1999 I had chance to attend Somero II International Ceramic seminar in Kultela Brick Factory and got to know Arvo Kankare, the owner and master of the factory. Back then I didn’t have any experience with local wild clay. Under Arvo's guidance, I started making pottery out of it. Instantly I fell in love with this raw earthy material and realized that (at least to my knowledge) no one was using local Finnish clay to make flower pots. Soon after I carried on with tea bowls. In a matter of fact, tea brewed in an iron-rich clay ware develops a richer flavour - something I had learned in Yixing.


Finnish natural clay is warm, homely and above all an ecological choice, because as a natural raw material it does not require complex processing and can be fired at a low temperature.



We know that you re-use materials quite a lot (recycling boxes, using old plates for the plant pots, etc.). How did you start up-cycling?

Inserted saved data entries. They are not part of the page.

Learned estimates of DFT results (not first-principles results)

formula	symmetry	system	functional	remark	result
TaV$_{2}$CrS$_{8}$O$_{2}$	P-3m1	neutral vacancy on the sulfur sublattice (v$_\text{S}$), S-rich chemical potentials	ML-r2SCAN meta-GGA	-	formation energy 0.34 eV
(01-13) BaCaCr$_{2}$O$_{8}$ surface	P-3m1	from the bulk band edges	ML-r2SCAN meta-GGA	-	ionization potential 7.58 eV
(111) IrZn$_{2}$Sb surface	P4$_{1}$2$_{1}$2	-	ML-r2SCAN+rVV10	-	surface energy 1.09 J/m²
Y$_{0.8}$Zr$_{0.2}$O$_{1.6}$/Ge	-	-	ML-r2SCAN with hybrid band edges	a learned potential made the glass; this method failed a lab check	electron barrier 2.51 eV
(001) ZrO$_{2}$ surface	Pnma	-	an ML model of the study of adsorption in HSE06 (starting from r2SCAN's structures)	-	adsorption energy of F by HSE06 1.40 eV
(110) Cd$_{2}$SeS surface	Pmc2$_{1}$	-	ML-r2SCAN meta-GGA	-	surface energy 0.36 J/m²
Cu$_{2}$CdSiTeSe$_{3}$	Cm	lithium substitutional on cadmium (Li$_\text{Cd}$)	ML-r2SCAN with HSE06 band edges	further charges may be stable	transition level above valence band (0/-1) 0.05 eV
P63/mmc NiSb(10-10) on Fm-3m K2O(110)	-	-	ML-r2SCAN+rVV10 with HSE06 band edges	this method failed a lab check	electron barrier 1.44 eV
SrNi$_{2}$Zn$_{3}$	Cmcm	-	ML-r2SCAN meta-GGA	-	formation energy -0.24 eV per atom
melt-quenched amorphous Si$_{0.5}$Zr$_{0.43}$Sc$_{0.07}$O$_{x}$	-	-	ML-r2SCAN+rVV10	a learned potential made the glass	Young's modulus 89 GPa
Cu(001) deposited on KTaO$_{3}$(110) (cubic perovskite type)	-	-	ML-r2SCAN+rVV10 with HSE06 band edges	-	electron barrier -0.38 eV
Ag$_{2}$CdGeTe$_{3}$Se	Cm	carbon interstitial (C$_\text{i}$)	an ML model of the study of a defect (r2SCAN+rVV10, against HSE06's band edges)	further charges may be stable	defect's formation energy in mid-gap, under the growth that favours it 3.98 eV
PbLu$_{2}$Te$_{4}$	P2/m	-	ML-HSE06 hybrid DFT	-	predicted band gap 1.60 eV
C$_{14}$H$_{11}$NO$_{2}$	P4$_{2}$/n	-	ML-r2SCAN meta-GGA	-	mean lattice thermal conductivity with one isotope of each element at 300 K by the Boltzmann equation in r2SCAN 1.75 W/(m K)
Fm-3m Pb(100) on P63/mmc Li3P(0001)	-	-	ML-r2SCAN+rVV10	this method failed a lab check	work of separation 0.59 J/m²
Mg4TiCd3Se5S4	P-1	-	ML-r2SCAN meta-GGA	-	formation energy -1.21 eV per atom
Mg$_{23}$CdN$_{16}$	P4/n	-	ML-r2SCANh	-	formation energy -0.80 eV per atom
BeCdSn$_{2}$As$_{4}$	I-4	antimony substitutional on tin (Sb$_\text{Sn}$)	ML-r2SCAN+rVV10 with HSE06 band edges	further charges may be stable	transition level above valence band (+1/0) 0.81 eV
ThFe$_{2}$Co$_{3}$	Cmmm	-	ML-r2SCAN meta-GGA	-	predicted band gap 0.00 eV
YB$_{12}$/ZnTe(001) interface	-	-	ML-r2SCAN with HSE06 band edges	this method failed a lab check	electron barrier 0.98 eV
C$_{26}$H$_{36}$Br$_{2}$N$_{4}$O$_{6}$	P-1	-	ML-HSE06 hybrid DFT	-	electronic permittivity 2.76
Ga$_{3}$Si$_{22}$SbH$_{40}$O$_{2}$	P1	-	ML-r2SCAN+rVV10	-	predicted band gap 2.66 eV
WB$_{2}$/InAlAs$_{2}$(001) interface	-	-	ML-r2SCAN meta-GGA	-	interface energy 1.84 J/m²
interface of Sr$_{0.5}$Pb$_{0.5}$Hf$_{0.5}$Ge$_{0.5}$O$_{3}$ with LaGa$_{0.5}$Sc$_{0.5}$O$_{3}$ (substrate: BiInO$_{3}$(001))	-	-	an ML model of a dielectric-dependent hybrid + SOC	this method failed a lab check	hole barrier from the first layer into the second 0.57 eV
Ti(10-10) contact to 1L MoSSe (S side down)	-	-	ML-r2SCAN+rVV10	-	unrelaxed work of separation 4.58 J/m²
Ru$_{3}$Pb/SiO$_{2}$	-	-	ML-r2SCAN meta-GGA	a learned potential made the glass	unrelaxed work of separation 0.08 J/m²
Sc$_{5}$Se$_{8}$	C2/m	-	ML-r2SCAN meta-GGA	-	bulk modulus 46.6 GPa
NaBeSb	Cmce	selenium substitutional on antimony (Se$_\text{Sb}$), in the growth limit that most favours this defect	ML-r2SCAN+rVV10 with HSE06 band edges	further charges may be stable	formation energy with Fermi level in mid gap 1.37 eV
interface of Zn$_{0.625}$Mg$_{0.375}$Se$_{0.3125}$Te$_{0.6875}$ with CdSe (substrate: CdTe(001))	-	-	ML-HSE06 + SOC	this method failed a lab check	hole barrier from the first layer into the second 0.32 eV
LuNbO$_{4}$	I4$_{1}$/a	titanium substitutional on niobium (Ti$_\text{Nb}$), in the growth limit that most favours this defect	ML-r2SCAN with HSE06 band edges	further charges may be stable	formation energy with Fermi level in mid gap -0.50 eV
Zr$_{2}$FeIn	P4/mmm	-	ML-r2SCAN meta-GGA	-	plasma frequency 3.29 eV
V$_{2}$Ga$_{5}$	P4/mbm	-	ML-r2SCAN meta-GGA	-	plasma frequency 1.84 eV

While working at the airport I noticed that the travellers leave behind so much “good material”: beautiful paper bags and boxes. It was my friend who came up with the idea and suggested me to re-use them. Now, my colleagues and friends at the airport collect the bags and boxes for me. Before using, I decorate them with an unique sticker saying “This is an Udumbara recycled package”. My customers like the recycled packaging very much and we have had a lot of fun in creating them. Some of my teaware boxes have been up-cycled by artist Eeva Louhio and Maija Toropainen. You should see how stunning they are!


Finland was recently elected happiest country in the world. Do you agree? What makes the Finnish people so happy?

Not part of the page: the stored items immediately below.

Approximate values from a learned model for materials that may not exist (not simulated directly).

[ML-r2SCAN with HSE06 band edges] SrCuScSe3 in P21/m, Mn on Sc's site, in the growth that favours it most (remark: further charges may be stable): defect formation energy E^f for a mid-gap Fermi level = 0.03 eV
[ML-r2SCAN+rVV10 with HSE06 band edges] Bi2Te2O in Cc, Te-on-Bi antisite defect (Te_Bi), in the growth that favours it most (remark: further charges may be stable): defect formation energy E^f for a mid-gap Fermi level = 0.63 eV
[ML-r2SCAN+rVV10 with HSE06 band edges] tungsten disulphide in R3m, Ho dopant on a W site (Ho_W), in the growth that favours it most (remark: further charges may be stable): defect formation energy E^f for a mid-gap Fermi level = 3.23 eV
[ML-r2SCAN+rVV10 with HSE06 band edges] AgMg2GaTe4 in I-42m, Si on Ga's site, in the growth that favours it most (remark: further charges may be stable): defect formation energy E^f for a mid-gap Fermi level = 0.69 eV
[ML-r2SCAN with HSE06 band edges] Ba2NbPO7 in Pc, Ba on Nb's site, in the growth that favours it most (remark: further charges may be stable): defect formation energy E^f for a mid-gap Fermi level = 2.68 eV
[ML-r2SCAN+rVV10 with HSE06 band edges] Ba2CuInS4 in P2_1, vacancy on the Ba sublattice (V_Ba), in the growth that favours it most (remark: further charges may be stable): defect formation energy E^f for a mid-gap Fermi level = 0.68 eV
[ML-r2SCAN with HSE06 band edges] YAl7N8 in Cm, interstitial H (H_i), in the growth that favours it most (remark: further charges may be stable): defect formation energy E^f for a mid-gap Fermi level = 1.02 eV
[ML-r2SCAN+rVV10 with HSE06 band edges] Rb2TlFe2Sb2S8 in Cmcm, Mn on Fe's site, in the growth that favours it most (remark: further charges may be stable): defect formation energy E^f for a mid-gap Fermi level = 0.29 eV
[ML-r2SCAN+rVV10 with HSE06 band edges] ordered W0.5Mo0.5SeS in P-6m2, vanadium dopant on a Mo site, in the growth that favours it most (remark: further charges may be stable): defect formation energy E^f for a mid-gap Fermi level = -0.03 eV
[ML-r2SCAN+rVV10 with HSE06 band edges] Cd2ZnS3 in Cc, vacancy on the Zn sublattice (V_Zn), in the growth that favours it most (remark: further charges may be stable): defect formation energy E^f for a mid-gap Fermi level = 1.99 eV
[ML-r2SCAN with HSE06 band edges] GeS3O11 in C2/m, S self-interstitial (S_i), in the growth that favours it most (remark: further charges may be stable): defect formation energy E^f for a mid-gap Fermi level = 3.43 eV
[an ML model of the study of a defect (r2SCAN+rVV10, against HSE06's band edges)] CdAl2GeAs4 in I-4, interstitial H (remark: further charges may be stable): defect formation energy at mid-gap under the most favorable growth conditions = 1.76 eV
[an ML model of the study of a defect (r2SCAN, against HSE06's band edges)] yttrium trifluoride in Pnma, Pt dopant on an Y site (Pt_Y) (remark: further charges may be stable): defect formation energy at mid-gap under the most favorable growth conditions = 1.26 eV
[an ML model of the study of a defect (r2SCAN, against HSE06's band edges)] ordered Cd0.5Zn0.5GeP2 in I-4, Ag dopant on a Ge site (Ag_Ge) (remark: further charges may be stable): defect formation energy at mid-gap under the most favorable growth conditions = 1.97 eV
[ML-r2SCAN with HSE06 band edges] Ca8La18Zn4O39 in R-3m, Zn on La's site, in the growth that favours it most (remark: further charges may be stable): defect formation energy E^f for a mid-gap Fermi level = 1.21 eV
[ML-r2SCAN with HSE06 band edges] BAs in F-43m, interstitial Cd, in the growth that favours it most (remark: further charges may be stable): defect formation energy E^f for a mid-gap Fermi level = 6.54 eV
[ML-r2SCAN with HSE06 band edges] Na2Y2HfS6 in C2/m, P dopant on a S site (P_S), in the growth that favours it most (remark: further charges may be stable): defect formation energy E^f for a mid-gap Fermi level = 1.48 eV
[ML-r2SCAN with HSE06 band edges] MgAs4 in P4_12_12, P dopant on an As site (P_As), in the growth that favours it most (remark: further charges may be stable): defect formation energy E^f for a mid-gap Fermi level = 0.05 eV
[ML-r2SCAN with HSE06 band edges] beryllium silicon nitride in Pna2_1, O dopant on a N site (O_N), in the growth that favours it most (remark: further charges may be stable): defect formation energy E^f for a mid-gap Fermi level = 0.89 eV
[an ML model of the study of a defect (r2SCAN, against HSE06's band edges, with one trapped carrier's self-interaction removed)] ScSbO4 in P2/c, Te dopant on a Sb site (Te_Sb) (remark: further charges may be stable): defect formation energy at mid-gap under the most favorable growth conditions = -0.03 eV
[ML-r2SCAN with HSE06 band edges] Cs2Ga3As5O18 in P2/c, Si on Ga's site, in the growth that favours it most (remark: further charges may be stable): defect formation energy E^f for a mid-gap Fermi level = 0.52 eV
[ML-r2SCAN with HSE06 band edges] Ti3Sn2O10 in P4_2/mnm, vacancy on the O sublattice (V_O), in the growth that favours it most (remark: further charges may be stable): defect formation energy E^f for a mid-gap Fermi level = -0.43 eV
[ML-r2SCAN with HSE06 band edges] Ga2La2As2O9 in C2/c, Ga-on-As antisite defect (Ga_As), in the growth that favours it most (remark: further charges may be stable): defect formation energy E^f for a mid-gap Fermi level = 1.38 eV
[an ML model of the study of a defect (r2SCAN+rVV10, against HSE06's band edges)] potassium tetraselenoantimonate in R3c, Sn dopant on a Sb site (Sn_Sb) (remark: further charges may be stable): defect formation energy at mid-gap under the most favorable growth conditions = 0.26 eV
[ML-r2SCAN with HSE06 band edges] scandium(III) oxide in C2/m, Cl dopant on an O site (Cl_O), in the growth that favours it most (remark: further charges may be stable): defect formation energy E^f for a mid-gap Fermi level = 0.20 eV
[an ML model of the study of a defect (r2SCAN+rVV10, against HSE06's band edges)] Mg2TlZn4P19 in I-42m, interstitial H (remark: further charges may be stable): defect formation energy at mid-gap under the most favorable growth conditions = 1.10 eV
[ML-r2SCAN with HSE06 band edges] AcV3O9 in P2_1/m, vanadium-on-Ac antisite defect, in the growth that favours it most (remark: further charges may be stable): defect formation energy E^f for a mid-gap Fermi level = 1.83 eV
[ML-r2SCAN with HSE06 band edges] ScZnPO in R-3m, Ca dopant on a Sc site (Ca_Sc), in the growth that favours it most (remark: further charges may be stable): defect formation energy E^f for a mid-gap Fermi level = -0.36 eV
[ML-r2SCAN with HSE06 band edges] Cu9Si4Se3S10 in I-4, interstitial H (H_i), in the growth that favours it most (remark: further charges may be stable): defect formation energy E^f for a mid-gap Fermi level = 1.55 eV
[an ML model of the study of a defect (r2SCAN, against HSE06's band edges, with one trapped carrier's self-interaction removed)] ZnAlPSe in Pmn2_1, Mn dopant on a Zn site (Mn_Zn) (remark: further charges may be stable): defect formation energy at mid-gap under the most favorable growth conditions = 0.12 eV
[ML-r2SCAN+rVV10 with HSE06 band edges] BiSb3Te6 in R-3m, aluminum at the bismuth position, Δμ at the growth limit of lowest defect ΔH_f (remark: further charges may be stable): defect formation energy E^f for a mid-gap Fermi level = 0.30 eV
[ML-r2SCAN with HSE06 band edges] titania in C2/m, Al dopant on a Ti site (Al_Ti), in the growth that favours it most (remark: further charges may be stable): defect formation energy E^f for a mid-gap Fermi level = 0.66 eV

I don't know about that. What is positive in Nordic Countries, is gender equality and moderation in income inequality. Perhaps it is that, but I believe that all of us are connected and we cannot live truly a happy life if we don’t care about others. Another really nice thing that I appreciate in the Nordic countries is "freedom to roam" in nature, access public or privately owned land, lakes, and rivers as long as you don't exploit them.
But a comparison is not good in general. "If you compare yourself to others, you may become vain and bitter; for always there will be greater and lesser persons than yourself." - Max Ehrmann´s thought. Comparison and blaming others is maybe behind the hate in the world right now.



Nature is something Finns are really close with - have you ever considered to pack your life and move to the countryside?


No, not really - I like the neighbourhood. Helsinki is quite a green city, with 1200 km bicycle ways, wild central park and lovely coastal bike trails. I like that. Sometimes I dream about a garden, but really, there is no time for it. I do have my own "commercial garden" in the back window of my studio, where I get some herbs, chilli, and tomatoes (hopefully).